Like all great orators — stand-up comedians, politicians, preachers, wrestlers, etc. — rappers are at their best when they’re grounded in a unique point of view, an arresting way of seeing, digesting, synthesizing, and explaining the world that’s somewhat cohesive at its core. The problem with Eminem as an MC at this exact moment is that like all recovering addicts, his core worldview, by necessity, is a mess.

On 2009’s Relapse, his fifth solo album and first since kicking an addiction to painkillers, Eminem reverted to tried-and-true tropes from his maniacal past — celebrity bashing, rape fantasies, horrorcore schlock — in an effort to get his creativity and career back up and running. Technically, the trick worked — Relapse may be flawed, but it sold well, and as a rap artifact, it’s a dizzying trip into the tightly wound mind of one of the genre’s all-time lyricists. For Eminem and his camp, it seemed sufficient that he was simply working again. But after the album was critically panned by many, Em himself later backed away from the project publicly, and Relapse appears destined to go down as an artistic failure.

Now there’s Recovery, Eminem’s second album since cleaning up his act, and unlike Relapse, it is a lot cleaner. Not that he’s gone PG or stopped spitting profanities, but the feverish nightmares have been shelved, and he’s digging deeper into his past, emerging in a proper fighting stance. It’s a posture that plays to his strengths. By abandoning the shock for shock’s sake, he showcases his protean skills — there’s still no MC more capable of rapping a circle into a square, while making you enjoy his displays of sick lyrical imagination.
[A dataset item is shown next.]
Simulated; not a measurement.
{"material": "I4/mmm TiH₂(112) on P4/nmm TaMoN(001)", "family": "joints between two conductors", "design": {"substrate": "TaMoN", "film": "TiH2", "fit": 1}, "method": "One abrupt interface between two stoichiometric slabs in vacuum, at 0 K, with the film strained to the substrate. Indices are on the axes of each space group's standard setting. Each crystal was relaxed beforehand in r²SCAN+rVV10 in VASP. The learned potential PET-MAD ranked its faces and endings, and with D3 chose the arrangement, and but for magnetic metals and some other magnets set the film's thinning and inner displacements and each slab's far face, which DFT holds as they are. r²SCAN+rVV10 in our DFT code (PAW, 480 eV, dipole correction) relaxed up to 6 Å on each side of the interface, and the same atoms of each slab alone, for up to three pairs of endings. The values are those of the pair with the highest work of separation less the cost of its two cuts, which is the potential's less what the bare slabs gain in DFT.", "check_against_measurements": {"summary": "The works were compared with published values for 30 pairs. The 6 pairs of solid elements, whose values rest on estimated surface energies, were 0.27 J/m² off (root mean square), but the 24 of a metal on a carbide, nitride or boride, mostly measured as liquid drops and then raised by 28% (the median by which the solid metals' calculated surface energies exceed their liquids' measured surface tensions), were 1.3 J/m² too high on average, and their differences hardly beat predicting none (1.15 against 1.26 J/m²). The work functions of 41 faces, nearly all of elements, were 0.31 eV off, and 0.11 eV too low on average. Works between other compounds, and the distance, are unchecked. About a fifth of the library was added after this comparison: most of its magnets, ordered alloys and semimetals, every crystal of over 24 atoms, and those with Pr, Nd or a noble gas.", "properties": {"work of separation": {"bar": "missed, with an error in a change of 1.18 J/m², against a bar of 0.45 and 1.44 for predicting no change", "least_change_taken_as_resolved": "1.45 J/m²"}, "contact potential": {"bar": "missed, with an error in a change of 0.41 eV, against a bar of 0.30 and 0.82 for predicting no change", "least_change_taken_as_resolved": "0.45 eV"}}}, "warnings": ["Nothing tests how far the two crystals would react in time, or whether this interface could be grown. Other faces, endings or oxygen contents can give very different values."], "substrate": {"formula": "TaMoN", "space_group": "P4/nmm", "lattice_lengths_A": [3.072, 3.072, 7.81], "face": "(001)", "cells_in_the_ending": 1, "outer_planes_before_relaxing": "N, Ta at 0.3 Å, Mo at 2.2 Å", "on_the_relaxed_bare_face": "each element's outermost atom lies at a depth of 0.0 Å for N, 0.4 Å for Ta and 2.2 Å for Mo", "bare_work_function_eV": 2.75}, "film": {"formula": "TiH2", "space_group": "I4/mmm", "lattice_lengths_A": [3.194, 3.194, 4.168], "face": "(112)", "cells_in_the_ending": 1, "outer_planes_before_relaxing": "TiH₂, TiH₂ at 1.5 Å", "on_the_relaxed_bare_face": "each element's outermost atom lies at a depth of 0.0 Å for H and 0.4 Å for Ti", "note": "The lattice lengths are the unstrained crystal's, and the bare levels the strained film's.", "bare_work_function_eV": 3.38}, "fit": "2 cells of TiH₂(112) on 3 of TaMoN(001), with [11-1] along [100], in 28.3 Å² and 78 atoms; the film is strained by +2.0% and +0.0% in the plane and −2.3% along its normal", "values": {"work_of_separation_J_per_m2": 2.5, "shortest_distance_across_A": 2.02, "contact_potential_eV": 0.63}, "standard_errors": {}, "definitions": {"work_of_separation_J_per_m2": "The energy to part the interface into two relaxed slabs, with the film still strained.", "shortest_distance_across_A": "The shortest distance between an atom of the substrate and one of the film.", "contact_potential_eV": "The film's work function less the substrate's, on the bare faces that join."}, "search": ["the learned potential PET-MAD, with D3's dispersion, relaxed 32 placings, and has a work of separation of 2.46 J/m² for this one", "TaMoN ends, before relaxing and in one cell of its face, in N, Ta at 0.3 Å, Mo at 2.2 Å", "TiH₂ ends, before relaxing and in one cell of its face, in TiH₂, TiH₂ at 1.5 Å"], "other_endings": [], "bonding": "shortest distance across 2.02 Å (Ti–N, the film's atom first); contacts within 1.17 times their covalent radii and 0.7 Å of both atoms' shortest: Ti–N 10.6 per nm² at 2.02–2.47 Å, H–Ta 7.1 per nm² at 2.08 Å, Ti–Ta 7.1 per nm² at 2.85 Å", "structure": {"cell_A": [[3.072, 0.0, 0.0], [0.0, 9.216, 0.0], [0.0, 0.0, 38.4]], "symbols": "N Ta Mo Mo Ta N N Ta Mo Mo Ta N N Ta Mo Mo Ta N N Ta Mo Mo Ta N N Ta Mo Mo Ta N N Ta Mo Mo Ta N Ti H H Ti H H Ti H H Ti H H Ti H H Ti H H Ti H H Ti H H Ti H H Ti H H Ti H H Ti H H Ti H H Ti H H", "substrate_atoms": 36, "positions_from_the_learned_potential_A": [[3.07, 1.53, 6.85], [1.53, 9.21, 7.21], [3.07, 1.53, 9.04], [1.53, 9.21, 10.53], [0.0, 1.54, 12.36], [1.54, 0.0, 12.7], [0.0, 1.54, 14.62], [1.54, 0.0, 14.96], [3.07, 1.54, 16.78], [1.53, 9.2, 18.25], [3.07, 1.54, 19.99], [1.54, 0.06, 20.46], [3.07, 4.6, 6.85], [1.53, 3.07, 7.21], [3.07, 4.6, 9.04], [1.53, 3.07, 10.53], [0.0, 4.61, 12.36], [1.54, 3.07, 12.7], [0.0, 4.61, 14.62], [1.54, 3.07, 14.96], [3.07, 4.63, 16.8], [1.53, 3.09, 18.26], [3.07, 4.56, 20.19], [1.54, 3.01, 20.47], [3.07, 7.67, 6.85], [1.53, 6.14, 7.21], [3.07, 7.68, 9.04], [1.53, 6.14, 10.53], [0.0, 7.68, 12.36], [1.54, 6.14, 12.7], [0.0, 7.68, 14.62], [1.54, 6.14, 14.96], [3.07, 7.66, 16.8], [1.53, 6.15, 18.34], [3.07, 7.74, 20.19], [1.53, 6.15, 20.5], [1.73, 1.54, 31.13], [0.19, 0.45, 31.55], [0.19, 7.25, 31.55], [0.18, 8.45, 30.01], [1.71, 7.38, 29.85], [1.71, 0.31, 29.85], [1.68, 1.54, 28.41], [0.14, 0.38, 28.44], [0.14, 7.31, 28.44], [0.07, 8.46, 26.93], [1.61, 7.32, 26.93], [1.61, 0.38, 26.93], [1.57, 1.54, 25.43], [0.03, 0.4, 25.42], [0.03, 7.29, 25.43], [0.01, 8.47, 23.91], [1.54, 7.34, 23.95], [1.54, 0.38, 23.92], [1.53, 1.54, 22.38], [0.0, 0.48, 22.51], [3.07, 7.35, 22.25], [1.73, 6.15, 31.13], [0.19, 5.06, 31.55], [0.19, 2.64, 31.55], [0.18, 3.85, 30.01], [1.71, 2.78, 29.85], [1.71, 4.92, 29.85], [1.68, 6.15, 28.41], [0.14, 4.99, 28.44], [0.14, 2.7, 28.44], [0.07, 3.85, 26.93], [1.61, 2.71, 26.93], [1.61, 4.99, 26.93], [1.56, 6.15, 25.44], [0.03, 5.01, 25.43], [0.03, 2.68, 25.42], [0.0, 3.83, 23.91], [1.54, 2.7, 23.92], [1.54, 4.96, 23.96], [1.53, 6.15, 22.53], [3.07, 4.95, 22.26], [3.07, 2.6, 22.52]], "relaxed_positions_A": [[3.07, 1.53, 6.85], [1.53, 9.21, 7.21], [3.07, 1.53, 9.04], [1.53, 9.21, 10.53], [0.0, 1.54, 12.36], [1.54, 0.0, 12.7], [0.0, 1.54, 14.62], [1.54, 0.0, 14.96], [3.07, 1.54, 16.78], [1.53, 9.2, 18.27], [3.07, 1.54, 20.04], [1.53, 0.06, 20.46], [3.07, 4.6, 6.85], [1.53, 3.07, 7.21], [3.07, 4.6, 9.04], [1.53, 3.07, 10.53], [0.0, 4.61, 12.36], [1.54, 3.07, 12.7], [0.0, 4.61, 14.62], [1.54, 3.07, 14.96], [3.07, 4.63, 16.8], [1.53, 3.09, 18.27], [3.07, 4.54, 20.22], [1.53, 3.01, 20.46], [3.07, 7.67, 6.85], [1.53, 6.14, 7.21], [3.07, 7.68, 9.04], [1.53, 6.14, 10.53], [0.0, 7.68, 12.36], [1.54, 6.14, 12.7], [0.0, 7.68, 14.62], [1.54, 6.14, 14.96], [3.07, 7.66, 16.8], [1.53, 6.14, 18.37], [3.07, 7.75, 20.22], [1.53, 6.15, 20.5], [1.74, 1.54, 31.21], [0.2, 0.44, 31.64], [0.2, 7.24, 31.64], [0.19, 8.45, 30.09], [1.72, 7.38, 29.93], [1.72, 0.3, 29.94], [1.69, 1.54, 28.5], [0.15, 0.37, 28.52], [0.15, 7.31, 28.52], [0.08, 8.45, 27.02], [1.62, 7.31, 27.02], [1.62, 0.37, 27.02], [1.57, 1.54, 25.53], [0.04, 0.39, 25.48], [0.04, 7.31, 25.49], [0.01, 8.47, 23.93], [1.55, 7.33, 23.96], [1.55, 0.38, 23.97], [1.53, 1.54, 22.44], [0.0, 0.43, 22.5], [3.07, 7.37, 22.27], [1.74, 6.15, 31.21], [0.2, 5.05, 31.64], [0.2, 2.63, 31.64], [0.19, 3.84, 30.09], [1.72, 2.77, 29.93], [1.72, 4.91, 29.94], [1.69, 6.15, 28.5], [0.15, 4.98, 28.52], [0.15, 2.7, 28.52], [0.08, 3.84, 27.02], [1.62, 2.71, 27.02], [1.62, 4.98, 27.02], [1.57, 6.15, 25.52], [0.04, 4.99, 25.5], [0.04, 2.69, 25.48], [0.01, 3.82, 23.93], [1.55, 2.7, 23.97], [1.55, 4.96, 23.96], [1.53, 6.15, 22.51], [3.07, 4.93, 22.27], [3.07, 2.64, 22.51]], "largest_force_eV_per_A": 0.066}, "run_times": ["structure search with the learned potential PET-MAD and D3 (78 atoms): 121 s on 16 vCPUs (AMD EPYC).", "r²SCAN+rVV10 relaxation of a slab in our DFT code, 3 runs (36 to 78 atoms): 23 to 103 s each on 16 vCPUs (AMD EPYC).", "r²SCAN+rVV10 single point of a slab in our DFT code, 3 runs (36 to 78 atoms): 10 to 109 s each on 16 vCPUs (AMD EPYC)."]}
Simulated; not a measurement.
{"material": "amorphous SiO₂/largely crystalline HfO₂ with an oxide layer of 50% Cs and 50% Sc", "family": "dipole layers between amorphous silica and largely crystalline hafnia", "design": {"dopant": "Cs", "codopant": "Sc", "share": 50}, "added_cations_1e14_per_cm2": {"Cs": 3.63, "Sc": 3.63}, "method": "Learned potentials made this structure. NEP89 quenched the two films, and PET-MAD relaxed them, and then, with every mass set to 25 u, melted the middle of the stack at 5000 K, held it at 3200 K for 4.5 ps, cooled it to 1400 K in 9 ps and then to 100 K, and relaxed it. r²SCAN at 500 eV (PAW, Γ point, dipole correction) then relaxed it for up to 12 steps, towards 0.12 eV/Å. Atoms tagged 0 stayed where the potentials put them, and those tagged 2 moved as one body. The undoped stacks' and crystalline oxides' values were calculated beforehand in the DFT code, with the same PAW files. A threshold shift is the vacuum step of a blank, which is the same stack with a layer of HfO₂, less this stack's.", "check_against_measurements": "This method missed its check: for six elements, differences between mean shifts were 0.32 V off, where 0.25 was allowed and predicting no change gives 0.44. That supports a large change's direction, and not its size. The other quantities are unchecked. No measured shift was compared for Cs. Measured with Sc alone, in other stacks: −0.05 V for a whole film of its oxide, with fixed charge taken out (Adachi et al., ECS Transactions 11(4), 157, 2007).", "limits": "There is no silicon channel, gate metal or fixed charge, and the layer was put at the interface by hand. The potentials have no explicit long-range electrostatics. PET-MAD's energies favour large dipoles more than r²SCAN's do, so it probably exaggerates differences between layers. The slab's free faces can set its gap. The melt's height is fixed by an assumed volume for each oxide, which the added thickness mostly repeats.", "note": "This is one small glass. Its step scatters from glass to glass by 0.6 to 1.2 V, depending on the layer, so only the mean of many is a prediction. A state's shares are as the DFT code divides it among the atoms, and another division would give other shares.", "zero_of_the_shifts": "The blank only adds HfO₂ to HfO₂, which should shift nothing, yet its vacuum step lies 0.26 ± 0.05 V from that of the stack with no layer, for an unknown cause. So the zero of these shifts is unsure by about that much, and those from the blank were mostly more negative than the measured ones.", "threshold_shift_of_all_cells_V": {"mean": -1.004, "standard_error": 0.094, "cells": 127, "mean_from_the_stack_with_no_layer": -0.738}, "r2SCAN": {"vacuum_step_hafnia_less_silica_eV": -1.13, "slab_gap_eV": 4.021, "highest_filled_state_shares": {"Si": 0.0, "O": 0.93, "Hf": 0.02, "Cs": 0.01, "Sc": 0.04}, "lowest_empty_state_shares": {"Si": 0.02, "O": 0.5, "Hf": 0.25, "Cs": 0.19, "Sc": 0.04}, "threshold_shift_V": -0.665, "largest_force_left_eV_per_angstrom": 0.79, "dopants": {"Cs": {"effective_coordination_number": 5.84, "oxygen_bond_angstrom": 3.215, "share_of_its_oxygens_on_Si": 0.45, "share_of_its_oxygens_on_Hf": 0.5}, "Sc": {"effective_coordination_number": 4.09, "oxygen_bond_angstrom": 2.0, "share_of_its_oxygens_on_Si": 0.56, "share_of_its_oxygens_on_Hf": 0.38}}, "Si_O_Si_bridges": 44, "oxygens_on_one_Si": 8, "O_O_bonds": 0}, "structure_from_the_learned_potentials": {"cell_angstrom": [10.5, 10.5, 29.0], "elements": "Si O O Si O O Si O O O O O O O O O O O Si Si O Si O O O O Si Si O O Si O O Si Si O Si O Si Si O O O O Si Si O O O O O O O Si Si O O O Si Si Si O O Si O O O Si O O O Si O O O O Hf O O O O Hf O O O O Hf O O O O O O Hf O Hf O O Hf O O O O Hf Hf Hf Hf Hf O Hf Hf Hf Hf O Hf Hf Hf O Hf O O O O Hf O Hf O O O O O O O O O O Hf O O Hf O Hf O O Cs Cs O Cs O Sc O O Sc O O Sc O Sc Cs O", "tags": "0010011010001101100100001001101110110010011110000110110111001001011101011112112111121122221212222122122211212111212211221112211122121222112221121111111111111111", "positions_angstrom": [[9.808, 4.388, 5.81], [6.827, 3.411, 7.604], [0.765, 8.537, 10.468], [0.954, 9.727, 6.258], [6.502, 7.398, 5.262], [5.051, 6.806, 9.606], [2.917, 4.481, 8.978], [2.878, 5.903, 8.166], [8.756, 7.832, 9.529], [0.759, 0.532, 5.272], [5.803, 4.938, 5.814], [9.678, 7.114, 7.266], [4.951, 5.672, 11.991], [5.588, 0.316, 11.646], [9.866, 4.404, 7.425], [3.023, 8.294, 9.104], [8.648, 4.233, 12.174], [4.779, 7.23, 7.099], [6.358, 0.833, 6.246], [7.952, 2.823, 12.667], [8.28, 4.0, 5.416], [10.03, 7.358, 5.703], [0.396, 3.266, 5.318], [7.738, 0.859, 7.145], [6.226, 4.513, 9.918], [0.888, 8.255, 5.577], [6.811, 3.658, 6.008], [9.626, 1.434, 10.541], [5.51, 8.468, 12.278], [4.859, 0.7, 6.962], [10.288, 4.047, 8.926], [2.708, 7.09, 11.552], [3.871, 2.199, 11.579], [3.263, 0.778, 7.396], [5.809, 3.393, 8.86], [3.06, 4.719, 10.563], [3.914, 7.117, 8.442], [10.159, 9.804, 7.28], [5.417, 1.912, 11.282], [6.037, 6.415, 6.457], [4.265, 3.652, 8.423], [9.605, 5.233, 9.818], [5.908, 2.027, 9.735], [1.423, 3.823, 8.879], [3.298, 5.587, 11.94], [0.844, 1.93, 6.123], [7.196, 6.24, 7.616], [6.655, 10.052, 5.265], [10.175, 5.834, 5.136], [3.104, 0.932, 8.973], [9.032, 9.223, 11.797], [2.39, 1.992, 6.686], [0.579, 1.187, 11.159], [4.493, 9.691, 12.346], [7.415, 8.677, 5.659], [8.534, 1.558, 11.774], [9.613, 2.812, 9.697], [3.104, 9.641, 11.344], [9.21, 0.554, 7.792], [8.287, 7.394, 8.034], [8.823, 5.544, 11.215], [6.299, 2.237, 5.401], [8.869, 8.301, 5.015], [2.361, 8.317, 10.595], [10.222, 1.77, 7.322], [7.359, 6.293, 11.163], [6.348, 2.792, 12.297], [5.864, 5.891, 10.678], [7.6, 8.695, 7.301], [9.1, 0.385, 9.402], [2.43, 9.941, 6.926], [9.709, 8.135, 10.861], [8.029, 5.311, 18.361], [8.241, 8.221, 18.217], [6.276, 5.498, 20.291], [6.298, 9.037, 23.974], [6.1, 4.295, 18.344], [2.97, 7.944, 19.536], [2.8, 9.04, 23.976], [8.957, 2.908, 17.299], [9.825, 5.487, 20.245], [9.817, 9.393, 18.783], [6.38, 3.831, 16.474], [4.545, 6.635, 21.972], [1.079, 5.47, 18.279], [1.181, 2.992, 18.281], [4.543, 2.637, 23.548], [9.796, 6.598, 23.933], [1.046, 9.359, 22.163], [2.796, 3.785, 23.985], [6.517, 2.731, 19.552], [6.294, 1.344, 23.919], [2.79, 2.757, 20.267], [2.797, 10.474, 22.442], [1.039, 1.389, 21.963], [6.298, 10.475, 22.446], [4.542, 1.384, 21.962], [0.896, 8.244, 18.181], [9.798, 10.479, 22.449], [9.798, 9.042, 23.98], [4.556, 10.393, 18.602], [4.548, 9.357, 22.157], [8.047, 1.388, 21.966], [4.548, 7.891, 23.552], [1.07, 1.606, 19.848], [8.08, 1.515, 19.883], [1.044, 2.637, 23.553], [2.775, 4.143, 18.835], [6.291, 3.786, 23.976], [1.048, 6.861, 19.768], [8.032, 6.81, 19.764], [9.88, 4.151, 18.542], [8.049, 7.891, 23.553], [6.171, 8.007, 19.633], [6.295, 5.225, 22.452], [2.795, 5.226, 22.458], [4.599, 6.824, 19.899], [4.351, 2.953, 18.308], [1.047, 7.893, 23.558], [9.795, 1.346, 23.923], [4.432, 5.537, 18.316], [2.707, 0.267, 20.239], [0.922, 0.284, 18.27], [9.797, 5.228, 22.459], [8.05, 6.637, 21.971], [2.631, 9.591, 18.29], [9.846, 0.221, 20.361], [6.383, 0.297, 20.31], [8.047, 4.111, 22.166], [8.051, 9.36, 22.16], [2.747, 5.512, 20.357], [2.797, 6.598, 23.929], [6.237, 0.71, 16.646], [2.792, 1.344, 23.914], [1.046, 4.112, 22.171], [6.3, 6.595, 23.923], [6.48, 9.592, 18.183], [8.267, 0.272, 18.31], [4.542, 4.108, 22.16], [8.045, 2.639, 23.553], [9.794, 3.788, 23.985], [4.568, 1.489, 19.804], [9.735, 2.759, 19.985], [1.043, 6.64, 21.975], [2.158, 6.974, 15.401], [0.661, 1.007, 15.283], [9.764, 6.747, 11.782], [7.401, 6.651, 15.104], [8.138, 2.573, 14.231], [7.493, 2.246, 16.139], [6.927, 9.827, 14.297], [4.005, 10.236, 13.757], [5.21, 9.924, 15.469], [9.812, 7.974, 20.2], [2.718, 5.082, 13.298], [7.222, 9.653, 12.471], [3.128, 9.633, 16.44], [2.468, 1.109, 10.732], [4.179, 3.03, 14.513], [5.789, 8.512, 16.726]]}, "structure_after_r2SCAN": {"cell_angstrom": [10.5, 10.5, 29.0], "elements": "Si O O Si O O Si O O O O O O O O O O O Si Si O Si O O O O Si Si O O Si O O Si Si O Si O Si Si O O O O Si Si O O O O O O O Si Si O O O Si Si Si O O Si O O O Si O O O Si O O O O Hf O O O O Hf O O O O Hf O O O O O O Hf O Hf O O Hf O O O O Hf Hf Hf Hf Hf O Hf Hf Hf Hf O Hf Hf Hf O Hf O O O O Hf O Hf O O O O O O O O O O Hf O O Hf O Hf O O Cs Cs O Cs O Sc O O Sc O O Sc O Sc Cs O", "tags": "0010011010001101100100001001101110110010011110000110110111001001011101011112112111121122221212222122122211212111212211221112211122121222112221121111111111111111", "positions_angstrom": [[9.808, 4.388, 5.81], [6.827, 3.411, 7.604], [0.767, 8.541, 10.388], [0.954, 9.727, 6.258], [6.502, 7.398, 5.262], [5.032, 6.829, 9.605], [2.922, 4.485, 8.968], [2.878, 5.903, 8.166], [8.742, 7.84, 9.528], [0.759, 0.532, 5.272], [5.803, 4.938, 5.814], [9.678, 7.114, 7.266], [4.911, 5.71, 12.002], [5.506, 0.365, 11.578], [9.866, 4.404, 7.425], [3.008, 8.305, 9.031], [8.678, 4.221, 12.066], [4.779, 7.23, 7.099], [6.358, 0.833, 6.246], [8.013, 2.836, 12.622], [8.28, 4.0, 5.416], [10.03, 7.358, 5.703], [0.396, 3.266, 5.318], [7.738, 0.859, 7.145], [6.212, 4.588, 9.916], [0.888, 8.255, 5.577], [6.811, 3.658, 6.008], [9.648, 1.438, 10.516], [5.686, 8.477, 11.868], [4.859, 0.7, 6.962], [10.302, 4.056, 8.917], [2.712, 7.138, 11.518], [3.857, 2.296, 11.618], [3.263, 0.778, 7.396], [5.816, 3.448, 8.874], [3.044, 4.743, 10.548], [3.914, 7.117, 8.442], [10.159, 9.804, 7.28], [5.4, 1.975, 11.319], [6.037, 6.415, 6.457], [4.265, 3.652, 8.423], [9.598, 5.255, 9.768], [5.925, 2.106, 9.783], [1.431, 3.816, 8.868], [3.254, 5.617, 11.917], [0.844, 1.93, 6.123], [7.196, 6.24, 7.616], [6.655, 10.052, 5.265], [10.175, 5.834, 5.136], [3.126, 0.964, 8.968], [9.121, 9.229, 11.784], [2.39, 1.992, 6.686], [0.608, 1.197, 11.123], [4.569, 9.566, 12.136], [7.415, 8.677, 5.659], [8.528, 1.538, 11.724], [9.636, 2.818, 9.691], [3.121, 9.648, 11.216], [9.21, 0.554, 7.792], [8.287, 7.394, 8.034], [8.828, 5.563, 11.17], [6.299, 2.237, 5.401], [8.869, 8.301, 5.015], [2.357, 8.329, 10.515], [10.222, 1.77, 7.322], [7.369, 6.31, 11.188], [6.391, 2.768, 12.359], [5.854, 5.964, 10.708], [7.6, 8.695, 7.301], [9.097, 0.384, 9.4], [2.43, 9.941, 6.926], [9.737, 8.13, 10.829], [8.311, 6.315, 17.791], [8.449, 9.181, 17.687], [6.561, 6.427, 19.721], [6.571, 10.005, 23.408], [6.442, 5.128, 17.846], [3.231, 8.879, 18.985], [3.072, 10.007, 23.41], [8.765, 3.745, 17.492], [10.084, 6.459, 19.723], [10.055, 10.345, 18.209], [6.691, 4.444, 16.028], [4.817, 7.602, 21.406], [1.328, 6.435, 17.763], [1.352, 3.966, 17.736], [4.816, 3.604, 22.982], [10.069, 7.566, 23.367], [1.319, 10.326, 21.597], [3.069, 4.752, 23.419], [6.662, 3.661, 19.176], [6.567, 2.311, 23.353], [3.029, 3.72, 19.7], [3.07, 11.442, 21.876], [1.311, 2.356, 21.397], [6.571, 11.442, 21.88], [4.815, 2.351, 21.396], [1.149, 9.204, 17.614], [10.07, 11.446, 21.883], [10.071, 10.009, 23.414], [4.77, 11.33, 18.155], [4.82, 10.324, 21.591], [8.32, 2.355, 21.4], [4.821, 8.858, 22.986], [1.312, 2.566, 19.305], [8.386, 2.539, 19.282], [1.317, 3.604, 22.987], [3.037, 5.087, 18.27], [6.564, 4.753, 23.409], [1.348, 7.844, 19.209], [8.281, 7.784, 19.234], [10.11, 5.121, 18.182], [8.322, 8.858, 22.987], [6.493, 8.949, 19.314], [6.567, 6.192, 21.886], [3.068, 6.193, 21.892], [4.894, 7.753, 19.281], [4.584, 3.845, 17.746], [1.32, 8.86, 22.992], [10.067, 2.313, 23.357], [4.758, 6.387, 17.758], [2.91, 1.211, 19.697], [1.146, 1.243, 17.726], [10.069, 6.196, 21.893], [8.322, 7.604, 21.404], [2.864, 10.562, 17.793], [10.058, 1.189, 19.764], [6.711, 1.22, 19.703], [8.32, 5.078, 21.6], [8.323, 10.327, 21.594], [3.048, 6.465, 19.778], [3.07, 7.565, 23.363], [6.346, 1.261, 16.117], [3.065, 2.311, 23.348], [1.318, 5.079, 21.605], [6.572, 7.562, 23.357], [6.679, 10.48, 17.824], [8.472, 1.224, 17.669], [4.815, 5.075, 21.594], [8.317, 3.606, 22.986], [10.067, 4.755, 23.419], [4.803, 2.459, 19.276], [10.09, 3.761, 19.666], [1.315, 7.607, 21.409], [2.145, 7.748, 14.807], [0.958, 1.881, 14.631], [9.804, 6.74, 11.737], [7.55, 7.196, 14.872], [8.417, 2.679, 14.147], [7.702, 2.722, 15.99], [6.942, 9.994, 13.996], [4.051, 9.813, 13.594], [5.251, 10.307, 15.171], [10.085, 8.938, 19.625], [2.606, 5.126, 13.246], [7.29, 9.829, 12.2], [3.3, 10.769, 15.931], [2.518, 1.143, 10.727], [4.376, 3.442, 14.633], [5.685, 9.148, 16.693]]}, "run_times": ["melt and quench of 2 cells with the learned potential PET-MAD, 64 runs (160 atoms): 2,066 to 4,854 s each on 4 vCPUs (AMD EPYC, Intel Xeon).", "r²SCAN relaxation, 127 runs (160 atoms): 124 to 1,353 s each on 16 vCPUs (AMD EPYC, Intel Xeon).", "HSE06 single point, 4 runs (160 atoms): 469 to 1,361 s each on 16 vCPUs (AMD EPYC, Intel Xeon)."]}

The only problem is that the battle raps, too, are a relic of Em’s past, so when he bares his fangs against any and all comers on songs like “Cold Wind Blow,” “Won’t Back Down” and “On Fire,” the effect is less king of the jungle and more wounded animal backed into a corner, unpredictable and dangerous. His admission on the self-effacing “Talkin’ to Myself” that during his darkest days he considered going at Kanye West and Lil Wayne only drives home the point. Em is still in the process of reassembling his shattered personality — trying things on, throwing things away. He’s unsure of who he wants to be, both as an MC and as a man — and it shows..

Though his wordplay may be tighter when he’s got his guard up, or on the few occasions when he lets his Slim Shady alter ego run free (“So Bad” and “Almost Famous”), it’s the more vulnerable, introspective moments — “Talkin’ To Myself,” “Going Through Changes,” “You’re Never Over,” and the stadium-ready lead single “Not Afraid” — that give the album its heart. Finally, Eminem addresses his personal and professional failings head-on, rather than hiding behind a joke or inside a nightmare. It’s a necessary first step in moving on.

Clearly, finding a new, fully formed, post-addiction voice is going to take time. But as the best-selling artist of the decade across any genre, and as the only major rapper to openly struggle with drug dependence in his music, Eminem potentially could speak from a fascinating and fresh perspective. And considering that we live in a society riddled with addicts, his ongoing artistic recovery could still find a huge audience. So is Recovery a classic album? No. But is it an essential one in shaping Eminem’s future? Absolutely.